BJP’s larger stock-taking

November 14, 2015 03:47 am | Updated November 16, 2021 04:20 pm IST

The attack on the Bharatiya Janata Party’s current leadership by its most senior veterans continues to force a quiet churn, and where it will end is not yet clear. On Wednesday, four BJP elders — L.K. Advani, M.M. Joshi, Shanta Kumar and Yashwant Sinha — > charged that the “principal” reason for the party’s defeat in Bihar was the manner in which it had been “emasculated in the last year”. Their insistence that responsibility be fixed made it clear that they were targeting Prime Minister Narendra Modi’s team — specifically, BJP president Amit Shah. The BJP’s first response was to have a counter-assertion of collective responsibility, by three former party presidents, Rajnath Singh, Venkaiah Naidu and Nitin Gadkari, all members of Mr. Modi’s Cabinet. In the days after, sundry party members have joined issue with one of the two groups. But it would be deflecting from the difficult questions posed by the Bihar verdict if the repercussions were to be seen as simply an organisational tussle between the incumbents and the marginalised in the party’s power structure. The Bihar vote is a larger challenge for the BJP, one that demands clarity on the principles by which the Central government and the ruling party engage with the citizens of India.

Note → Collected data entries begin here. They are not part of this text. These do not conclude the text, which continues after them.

Relaxed structures: SnSe2 on TiNBr

In the stack, the two sheets are strained by up to about 3% to share a cell.

The stack (Br24N24Se26Sn13Ti24), relaxed in r2SCAN+rVV10:
111
Lattice="13.5962 0 0 6.7981 11.8444 0 0 0 26.1141" pbc="T T F"
Br 3.399 1.974 7.014
Br 6.798 1.974 7.014
Br 10.197 1.974 7.014
Br 13.596 1.974 7.014
Br 3.399 5.922 7.014
Br 6.798 5.922 7.014
Br 10.197 5.922 7.014
Br 13.596 5.922 7.014
Br 6.798 9.87 7.014
Br 10.197 9.87 7.014
Br 13.596 9.87 7.014
Br 16.995 9.87 7.014
Ti 1.7 1.974 8.996
Ti 5.098 1.975 8.996
Ti 8.497 1.974 8.995
Ti 11.897 1.974 8.995
Ti 5.099 5.922 8.996
Ti 8.498 5.923 8.995
Ti 11.897 5.922 8.996
Ti 15.296 5.922 8.996
Ti 8.498 9.87 8.996
Ti 11.896 9.87 8.996
Ti 15.296 9.87 8.995
Ti 18.695 9.87 8.995
N 1.701 0 9.405
N 5.098 0 9.404
N 8.497 0 9.4
N 11.898 0 9.402
N 5.097 3.948 9.404
N 8.497 3.948 9.403
N 11.897 3.948 9.404
N 15.295 3.948 9.405
N 5.099 7.896 9.405
N 8.498 7.896 9.406
N 11.897 7.896 9.406
N 15.296 7.896 9.405
N 3.399 1.974 10.076
N 6.798 1.975 10.075
N 10.197 1.974 10.075
N 13.596 1.974 10.076
N 3.399 5.922 10.076
N 6.798 5.923 10.075
N 10.197 5.923 10.076
N 13.596 5.922 10.077
N 6.798 9.87 10.075
N 10.197 9.87 10.076
N 13.596 9.87 10.076
N 16.995 9.87 10.075
Ti -0.001 -0.001 10.483
Ti 3.398 0 10.485
Ti 6.798 0.001 10.48
Ti 10.197 0 10.478
Ti 3.4 3.949 10.486
Ti 6.799 3.949 10.482
Ti 10.198 3.948 10.482
Ti 13.597 3.948 10.485
Ti 6.798 7.896 10.486
Ti 10.197 7.896 10.487
Ti 13.596 7.897 10.486
Ti 16.995 7.896 10.485
Br 8.503 0.002 12.45
Br 5.104 0.007 12.463
Br 11.887 3.944 12.462
Br 15.291 3.946 12.471
Br 5.095 3.954 12.466
Br 8.489 3.953 12.457
Br 5.103 7.893 12.468
Br 8.497 7.896 12.471
Br 11.899 7.898 12.472
Br 15.303 7.895 12.468
Br 8.499 11.841 12.469
Br 18.696 11.836 12.455
Se 1.88 1.691 15.94
Se 5.542 2.595 15.942
Se 12.867 4.426 15.948
Se 16.524 5.338 15.936
Se 6.588 6.243 15.934
Se 10.245 7.151 15.94
Se 13.899 8.068 15.944
Se 17.562 8.983 15.94
Se 7.627 9.889 15.936
Se 11.285 10.793 15.945
Se 11.812 0.788 15.953
Se 9.207 3.506 15.952
Se 14.946 11.708 15.958
Sn 0.312 0.17 17.535
Sn 3.97 1.081 17.535
Sn 7.63 1.992 17.54
Sn 11.292 2.904 17.54
Sn 14.953 3.814 17.534
Sn 5.016 4.726 17.532
Sn 8.677 5.638 17.534
Sn 12.337 6.549 17.536
Sn 15.997 7.459 17.534
Sn 6.063 8.37 17.532
Sn 9.723 9.28 17.535
Sn 13.381 10.191 17.54
Sn 17.044 11.102 17.54
Se 6.06 0.473 19.13
Se 9.722 1.384 19.131
Se 13.387 2.295 19.128
Se 3.448 3.207 19.126
Se 7.106 4.119 19.126
Se 10.769 5.029 19.128
Se 14.432 5.94 19.127
Se 4.496 6.852 19.124
Se 8.155 7.762 19.126
Se 11.814 8.673 19.129
Se 15.476 9.58 19.129
Se 19.137 10.495 19.127
Se 9.2 11.406 19.127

It is not only that Mr. Modi and Mr. Shah ran a highly centralised campaign in Bihar, leading from the front in the absence of a chief ministerial candidate. >A defeat as spectacular as this , because of the BJP’s slide in Bihar’s electoral stakes since the Lok Sabha elections of 2014 and the aura of invincibility around Mr. Modi, was bound to have organisational reverberations. But that is where it would have ordinarily remained, no matter how destabilising. However, in Bihar the BJP ran a sectarian campaign that included, on occasion, polarising statements by the Prime Minister and the BJP president. In the event, warnings about a possible BJP defeat being celebrated in Pakistan, with all its Muslim-targeting innuendo, and reservations being protected from encroachment by a particular community, went rebuffed. It’s early days, and the defeat may yet draw the BJP brains trust to relative moderation. Irrespective of such recalibration, or the lack of it, the Prime Minister must also acknowledge the anxieties that the campaign caused. His office does not give him the flexibility to play multiple roles. When he goes out to campaign for his party, he does not cease even for a moment to be Prime Minister. When he deploys party rhetoric, he does not speak only to potential voters, but to all Indians. What will happen in the BJP’s organisational circles will continue to be of interest, but the Prime Minister needs to level with Indians outside of party fora.